Her name was Julie. She was 24 years old and a recent college graduate. She had found a job but like many young people these days, it wasn’t in her field of study. She was earning very little but proud of the fact that she was out on her own and not depending on her parents for support.
Then it happened
Julie was doing fine until the day her car broke down. It cost $120 just to tow it to a garage for repairs and another $250 to fix its transmission. She didn’t have $370 saved so was wondering about those fast cash payday loans. She asked. “Is getting a payday loan a good idea or not?”
How they work
The way a payday loan works is very simple. Let’s say Julie decided to get one. She would write the payday loan company a check for whatever amount she needed to borrow, plus the loan company’s fee. The check would be dated to coincide with her next payday. She would get the $370 in cash to get her car fixed. When her next payday rolled around, the payday loan company would cash her check and get its money back along with its fee.
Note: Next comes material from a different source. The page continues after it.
2.088 -3.237"}}, {"species": "TaF4(OSiMe3)⁻", "spin": "doublet", "⟨S²⟩_in_ωB97M-V": 0.75, "starts_relaxed": {"by the learned potential": 27, "by DFT": 2}, "in_ωB97X-D3(BJ)": {"parts": [{"part": "Ta", "count": 1, "Hirshfeld_charge_e": 0.64, "Hirshfeld_spin": 0.83}, {"part": "F", "count": 2, "distances_Å": {"Ta–F": 1.942}, "Hirshfeld_charge_e": -0.32, "Hirshfeld_spin": 0.02}, {"part": "F", "count": 1, "distances_Å": {"Ta–F": 1.978}, "Hirshfeld_charge_e": -0.3, "Hirshfeld_spin": 0.04}, {"part": "F", "count": 1, "distances_Å": {"Ta–F": 1.93}, "Hirshfeld_charge_e": -0.31, "Hirshfeld_spin": 0.01}, {"part": "OSiMe3", "count": 1, "distances_Å": {"Ta–O": 1.961}, "Hirshfeld_charge_e": -0.42, "Hirshfeld_spin": 0.07}], "angles_degrees": {"F–Ta–F": [84, 85, 97, 155, 157], "F–Ta–O": [84, 89, 115, 119]}, "zero_point_energy_eV": 3.353, "atoms_Å": "Ta 0.000 0.000 0.000; F -0.423 -0.181 1.886; F 0.667 -0.549 -1.779; F -1.285 -1.418 -0.249; F 1.658 0.790 0.641; C -0.272 4.272 -2.062; Si 0.221 2.460 -2.195; C -0.478 1.780 -3.797; C 2.090 2.360 -2.235; O -0.425 1.683 -0.911; H 0.109 4.856 -2.918; H -1.369 4.376 -2.035; H 0.132 4.715 -1.137; H -1.578 1.868 -3.811; H -0.217 0.714 -3.881; H -0.077 2.318 -4.673; H 2.501 2.963 -3.064; H 2.515 2.723 -1.286; H 2.404 1.314 -2.362"}}], "run_times": ["ωB97X-D3(BJ) relaxations of a neutral species, with its vibrations, and its single points in four functionals and with spin–orbit coupling, and its ions at that structure, its Hartree–Fock orbitals and its dipole in small fields, in PySCF, 2 runs (18 to 19 atoms): 1,607 to 1,703 s each on 16 vCPUs (AMD EPYC, Intel Xeon).", "search over the ions' shapes, conformers and spins, with the learned potential OrbMol-v2, 3 runs (14 to 19 atoms): 112 to 119 s each on 4 vCPUs (AMD EPYC).", "ωB97X-D3(BJ) relaxations of a cation, with its vibrations, and its single points in four functionals and with spin–orbit coupling, in PySCF, 2 runs (18 to 19 atoms): 885 to 1,927 s each on 16 vCPUs (AMD EPYC, Intel Xeon).", "ωB97X-D3(BJ) relaxations of an anion, with its vibrations, and its single points in four functionals and with spin–orbit coupling, in PySCF, 2 runs (18 to 19 atoms): 1,506 to 2,947 s each on 16 vCPUs (AMD EPYC, Intel Xeon).", "search over shapes, conformers and spins, with the learned potential OrbMol-v2 (18 atoms): 41 s on 4 vCPUs (AMD EPYC).", "ωB97X-D3(BJ) relaxations of a neutral species, with its vibrations, and its single points in four functionals and with spin–orbit coupling, and its ions at that structure, its Hartree–Fock orbitals and its dipole in small fields, in PySCF, 2 runs (1 to 14 atoms): 14 to 1,105 s each on 4 vCPUs (AMD EPYC).", "ωB97X-D3(BJ) relaxations of a cation, with its vibrations, and its single points in four functionals and with spin–orbit coupling, in PySCF, 2 runs (1 to 14 atoms): 10 to 470 s each on 4 vCPUs (AMD EPYC).", "ωB97X-D3(BJ) relaxations of an anion, with its vibrations, and its single points in four functionals and with spin–orbit coupling, in PySCF, 2 runs (1 to 14 atoms): 13 to 505 s each on 4 vCPUs (AMD EPYC).", "ωB97X-D3(BJ) relaxations of a neutral species, with its vibrations, and its single points in four functionals and with spin–orbit coupling, in PySCF (5 atoms): 269 s on 4 vCPUs (AMD EPYC)."]}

Borrow only what you know you can pay back
The number one rule of payday cash loans is to never borrow more than you know you can pay back. Whatever amount you borrow will be subtracted from your checking account the next time you’re paid. You will need to have enough in your account to pay back the loan and to live and pay your bills for the following one or two weeks.
What happens if there’s not enough money in your account?
Suppose your next payday hits and there’s not enough money in your checking account to cover the check you wrote the loan company. If this is the case, the loan company will simply extend the loan and then charge you another fee.
The cost of a payday loan
The amount of money the payday loan company charges may not seem like a lot until you think about it in terms of its APR or annual percentage rate. Payday loan companies typically charge $15 to $20 every two weeks for each $100 they advance you. This actually translates into an APR of 390% to 780%.
The dangers of a payday loan
The biggest danger of a payday loan is what happens if you can’t pay it back and it keeps rolling over and over. This could cost you literally thousands of dollars a year in fees. And if you give the payday loan company the ability to access your checking account to get its money, you could be opening yourself up for a load of trouble.
If you don’t pay back the loan
It’s important to keep in mind that no matter what they call it, a payday loan is still a loan. If you don’t pay it back the loan company could do what any bank or credit card company might do, which is to turn your debt over to a collection agency. The loan company or the collection agency could even end up filing suit against you.
If you need money in a hurry, there are other alternatives to getting a payday loan. For example, if you’re an hourly worker you could ask your employer for more hours. You might also ask for a cash advance on your next paycheck, which would mean paying no “fees” or interest. You might also have something sitting around the house you could sell on Craigslist to get you through that emergency.